Redshift get rows with highest priority and timestamp


I have a table in redshift with records as follows


+====+======+=========+============+
| Id | Book | Action  | Timestamp  |
+====+======+=========+============+
| 1  | ABC  | ADDED   | 1111111111 |
+----+------+---------+------------+
| 1  | ABC  | REMOVED | 2222222222 |
+----+------+---------+------------+
| 1  | ABC  | CHECKED | 3333333333 |
+----+------+---------+------------+
| 2  | XYZ  | ADDED   | 4444444444 |
+----+------+---------+------------+
| 2  | XYZ  | CHECKED | 5555555555 |
+----+------+---------+------------+
| 5  | DEF  | CHECKED | 6666666666 |
+----+------+---------+------------+
| 5  | DEF  | CHECKED | 7777777777 |
+====+======+=========+============+

What I want is to get single record for each book.

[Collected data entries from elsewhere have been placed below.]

Computed values

Task: estimate the r2SCAN result for the (010) surface of Sr2YRhO6 (P21/c) (ending in O over O and Sr).
Answer: tensile surface stress averaged over directions -0.5 N/m

Q: What does r2SCAN+rVV10 with HSE06 band edges give for Mg on W's site in 2H-WSe2 (P63/mmc) (in the growth that favours it most) (remark: further charges may be stable)?
A: The formation energy with Fermi level at valence band top (charge +2) is 4.04 eV, the formation energy with Fermi level at valence band top (charge +1) is 3.74 eV, the formation energy with Fermi level at valence band top (charge 0) is 3.53 eV, the formation energy with Fermi level at valence band top (charge -1) is 3.87 eV and the formation energy with Fermi level at valence band top (charge -2) is 4.94 eV.

Q: What does r2SCAN with HSE06 band edges give for an Al_i center in monoclinic AlNbO4 (remark: further charges may be stable)?
A: The zero phonon line (hole capture at charge +1) is 3.43 eV, the relaxation energy (hole capture at charge +1) is 1.26 eV, the mean phonon energy (hole capture at charge +1) is 61 meV, the lower bound on the Huang Rhys factor (hole capture at charge +1) is 20.7, the classical barrier to nonradiative capture (hole capture at charge +1) is 0.93 eV and the emission peak if radiative (hole capture at charge +1) is 2.17 eV.

Q: What does r2SCAN give for a (100)-oriented Sc2RhCuGa4 surface (Amm2) (outermost layer half a plane of ScCu, subsurface Ga)?
A: The outer atoms move out from slab middle (Sc) is -0.46 Å and the outer atoms move out from slab middle (Cu) is -0.56 Å.

Task: estimate the r2SCAN result for the (Sc_Y + Y_Sc) defect complex in Y7ScO12 (C2/c) (charge: 0).
Answer: energy to exchange two nearby atoms 0.03 eV

Task: estimate the r2SCAN result for a (110)-oriented MgPd2Cu surface (Fm-3m) (outermost layer MgPd2Cu, subsurface MgPd2Cu).
Answer: surface energy 1.4 J/m2

Task: estimate the r2SCAN result for a (110)-oriented Ca2SnO4 surface (Pbam) (outermost layer Ca, subsurface O).
Answer: surface energy 1.5 J/m2

Task: estimate the r2SCAN result for a (010)-oriented Hf3TiO8 surface (P-1) (outermost layer 2 O, subsurface 2 O and 2 Hf).
Answer: surface energy 1.5 J/m2

Task: estimate the r2SCAN+U result for a (110)-oriented Co4B6O13 surface (I-43m) (outermost layer half a plane of B, subsurface 2 O, from the bulk band edges).
Answer: ionization potential 7.3 eV

Q: What does r2SCAN with HSE06 band edges give for a Mg_i center in CaTi2O4-type MgAl2O4 (in the growth that favours it most) (remark: further charges may be stable)?
A: The formation energy with Fermi level at valence band top (charge +2) is -2.32 eV.

Q: What does r2SCAN+rVV10 give for Sn2SeS3 (Pmn21)?
A: The formation energy is -0.5 eV/atom.

Q: What does r2SCAN give for a (31-2)-oriented W3Al8 surface (C2/m) (outermost layer W3Al8, subsurface W3Al8)?
A: The outer atoms move out from slab middle (W) is -0.15 Å.

Q: What does r2SCAN give for a neutral O vacancy in HfZr3O8 (P1) (site 1a at 0.81 0.75 0.3, O-rich)?
A: The unrelaxed formation energy is 6.48 eV and the change of net moment is 0.0 μB.

Q: What does r2SCAN give for manganese dissolved at low concentration in CaPt2 (P63/mmc) (remark: it replaces Pt)?
A: The heat of solution at saturation is 0.10 eV, the change of volume is 0.5 Å³ per solute atom and the solute moment is 4.0 μB.

Task: estimate the r2SCAN result for calcium dissolved at low concentration in L12 ScAl3 (remark: it replaces Sc).
Answer: heat of solution at saturation 0.59 eV and change of volume 8.4 Å³ per solute atom

Task: estimate the HSE06 result for a La_W center in La6WO12 (R-3).
Answer: transition level above valence band (-2/-3) 0.85 eV and transition level below conduction band (-2/-3) 3.72 eV

Task: estimate the r2SCAN result for a dilute Cr solute in IrO2 (P42/mnm) (remark: it replaces Ir).
Answer: heat of solution at saturation 0.06 eV, change of volume -2.8 Å³ per solute atom and solute moment 2.2 μB

Q: What does r2SCAN with HSE06 band edges give for a N_O center in Zn2OS (I-42d) (in the growth that favours it most)?
A: The formation energy with Fermi level at valence band top (charge +1) is 2.25 eV, the formation energy with Fermi level at valence band top (charge 0) is 2.16 eV and the formation energy with Fermi level at valence band top (charge -1) is 3.18 eV.

Q: What does HSE06 give for the (Se_Si–Al_Si) defect complex in Si?
A: The binding energy (positive if they attract) (Al_Si(-1) + Se_Si(+2) → Al_Si–Se_Si(+1)) is 1.50 eV and the binding energy (positive if they attract) (Al_Si(-1) + Se_Si(+1) → Al_Si–Se_Si(0)) is 1.11 eV.

Q: What does r2SCAN give for a configurationally random alloy of Ta2.25Ru0.75N5 (Cmcm)?
A: The mean sizes of spin moments in atomic spheres (Ru) is 0.42 μB.

Task: estimate the r2SCAN with HSE06 band edges result for a S_i center in Mg4CdS5 (I-4m2).
Answer: unpaired electrons (charge +1) 1, unpaired electrons (charge 0) 0.00 and unpaired electrons (charge -2) 0.00

Task: estimate the r2SCAN+rVV10 with HSE06 band edges result for a V_Se center in Mg3HgSe4 (P-43m) (in the growth that favours it most) (remark: further charges may be stable).
Answer: formation energy with Fermi level at valence band top (charge +2) 0.09 eV, formation energy with Fermi level at valence band top (charge +1) 1.74 eV and formation energy with Fermi level at valence band top (charge 0) 2.34 eV

Q: What does r2SCAN with HSE06 band edges give for an As_Al center in CuPt-ordered GaAlAs2?
A: The zero phonon line (hole capture at charge 0) is 0.97 eV, the relaxation energy (hole capture at charge 0) is 0.13 eV, the mean phonon energy (hole capture at charge 0) is 28 meV, the lower bound on the Huang Rhys factor (hole capture at charge 0) is 4.8, the classical barrier to nonradiative capture (hole capture at charge 0) is 1.30 eV and the emission peak if radiative (hole capture at charge 0) is 0.84 eV.

Q: What does r2SCAN+rVV10 give for PtGe2Te2Se2 (C2/m)?
A: The calculated layer band gap is 1.04 eV, the calculated layer least direct gap is 1.22 eV and the calculated layer band gap with spin-orbit coupling is 0.97 eV.

Task: estimate the r2SCAN result for a (111)-oriented V3Sn surface (Pm-3n) (outermost layer half a plane of V, subsurface Sn).
Answer: outer atoms move out from slab middle (V) -0.24 Å

Task: estimate the r2SCAN with HSE06 band edges result for a F_O center in AgZnPO4 (P21/c) (site 4e at 0.07 0.12 0.19, in the growth that favours it most).
Answer: formation energy with Fermi level in mid gap 1.42 eV

Q: What does r2SCAN give for a (101)-oriented HfVSi surface (P4/nmm) (outermost layer half a plane of Hf, subsurface V)?
A: The work function is 3.4 eV.

Q: What does HSE06 give for the (P_Si–F_O) defect complex in HfSiO4 (I41/amd) (remark: the host may rearrange around F_O(-1))?
A: The binding energy (positive if they attract) (F_O(-1) + P_Si(+1) → F_O–P_Si(0)) is 2.08 eV.

Q: What does r2SCAN+rVV10 with HSE06 band edges give for a N_Se center in InSiSe3 (C2/m) (site 4i at 0.14 0 0.92, in the growth that favours it most)?
A: The formation energy with Fermi level at valence band top (charge +1) is 2.63 eV, the formation energy with Fermi level at valence band top (charge 0) is 2.72 eV and the formation energy with Fermi level at valence band top (charge -1) is 2.95 eV.

Task: estimate the r2SCAN+U result for a (100)-oriented Rb2Ni(H2P2O7)2·2H2O surface (P-1) (outermost layer O, subsurface H).
Answer: outer atoms move out from slab middle (O) 0.03 Å

Task: estimate the r2SCAN with HSE06 band edges result for a F_Se center in BaCuSeF (P4/nmm) (in the growth that favours it most) (remark: further charges may be stable).
Answer: formation energy with Fermi level in mid gap 1.84 eV

Task: estimate the r2SCAN with HSE06 band edges result for N on O's site in Ti3Sn7O20 (Cmmm) (site 4h at 0.19 0 0.5).
Answer: unpaired electrons (charge 0) 1 and unpaired electrons (charge -1) 0.00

In case of duplicates, prioritize by Action with CHECKED having the lowest rank, rest all actions will have same priority and then pick the most recent record.

Expected Output


+====+======+=========+============+
| Id | Book | Action  | Timestamp  |
+====+======+=========+============+
| 1  | ABC  | REMOVED | 2222222222 |
+----+------+---------+------------+
| 2  | XYZ  | ADDED   | 4444444444 |
+----+------+---------+------------+
| 5  | DEF  | CHECKED | 7777777777 |
+====+======+=========+============+

Solution

  • A simple method uses row_number():

    select t.*
    from (select t.*,
                 row_number() over (partition by id
                                    order by (case action when 'Checked' then 1 else 2 end) desc,
                                             timestamp desc
                                   ) as seqnum
          from t
         ) t
    where seqnum = 1;